The words, signs and
concepts he paints are inspired by the New York streets but also books skimmed,
television or songs and conversation with friends. The fragmentary esthetic of
the hip-hop musical scene in which
he was involved, sampling and scratching also have a great impact on his work
which becomes an elaborate form of assemblage or collage. He was also greatly
impressed and inspired by classic black
American music and jazz, Billie Holliday, Dizzy Gillespie,
Charlie Parker, Max Roach and Miles Davis. Black
boxers, Mohammed Ali (Cassius Clay,
1982), Joe Lewis, Jersey Joe Walcott and Jack Johnson also appear frequently in
his painting. Inspired by Rauchenberg “combine paintings” he also uses
unorthodox supports like wood planks and doors.
1983 – Shows twice
in Los Angeles at the Larry Gagosian
gallery meeting with great success. Is shown by Ernst Beyeler in Basel.
1984 – He
collaborates with Warhol and Francesco Clemente on 15 paintings shown by
Bischofberger in his gallery in Zurich.
1985 – Basquiat
appears on the cover of The New York
Times Magazine in a feature entitled "New Art, New Money:
The Marketing of an American Artist". More Basquiat/Warhol collaborative works are shown by Tony Shafrazi in
New York. The critical reception is very negative leading Basquiat to distance
himself from Warhol.
1987 – Warhol dies on 22 February.
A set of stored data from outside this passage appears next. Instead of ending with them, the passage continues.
Calculated properties

Calculations on InAlSb2 (P-4m2, #115) (+0.8% strain applied along the [001] axis) with PBE (remark: without LO-TO splitting) yield a highest Γ-point phonon frequency of 302 cm⁻¹.
Calculations on NiS (P63/mmc) (on the lattice of NiSe) with rSCAN yield an electronic DOS in a window of about ±0.2 eV centered on the Fermi energy of 0.845 states/eV per atom, an average v_F of 2.436 10⁵ m/s, a degree of spin polarisation around E_F of -5.46 % and a largest atomic spin magnetic moment of 1.185 Bohr magnetons. When unstrained NiS (NiAs type, P63/mmc) is measured, the ordered moment is 1.66 μB (for Ni, 4.2 K, neutron diffraction).
With PET-OMat-S (machine-learned potential), we obtain for iron vanadate (Cmmm, #65) a B_0 of 169 GPa. In experiments on FeVO4 (P2/c), the bulk modulus is 174 GPa (high-pressure powder XRD).
With SevenNet-l3i5 (machine-learned potential), we obtain for Hf4CdSnC2 (P-6m2) an elastic stiffness coefficient c44 of 44.95 GPa.
With PBE+D3(BJ), we obtain for MoWS2Se2 (P-6m2) an average electron effective mass of 0.64 m_0.
Calculations on AlB5N4P2 (Cm, #8) with PBE0@PBE yield a computed bandgap energy of 2.12 eV.
Calculations on MnCoAs (P4/nmm, #129) with PET-OMat-S (machine-learned potential) yield a formation energy of -0.24 eV/atom.
Calculations on FeB-type titanium monosilicide (Pnma, #62) (-1% strain applied along the [100] axis) with LDA yield an electronic DOS in a window of about ±0.2 eV centered on the Fermi energy of 0.290 states/eV per atom, an E(ε) − E(0) of 0.841 meV/atom and a σ (uniaxial, tension positive) of -1.856 GPa.
Calculations on CuBS2 (R3m) with PET-OMat-S (machine-learned potential) yield a volume per atom of 14.8 Å³/atom.
Calculations on MnFeNi6 (P4/mmm) with LAK yield a net spin moment of 1.38 μB/atom.
With HSE06, we obtain for rhombohedral bismuth ferrite ((0001) in-plane biaxial strain of +3%) a computed bandgap energy of 3.15 eV.
Calculations on Sn3GeTe4 (R3m, #160) ((10-10)-plane biaxial strain: +2.4%, cell clamped out of plane) with PBEsol (remark: doubtful: the gap is so narrow that the bands may be crossed or inverted) yield a computed bandgap energy of 0.08 eV.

Basquiat
feels increasingly isolated and depressed and increases his heroin consumption.
1988 –
Riding
with Death is the iconic image that retrospectively is seen to
symbolize the artist’s sudden end. Basquiat tries to
stop heroin on a trip to Hawaii but dies of an overdose on his return to his
studio in New York on 12 August. He was 27 years old.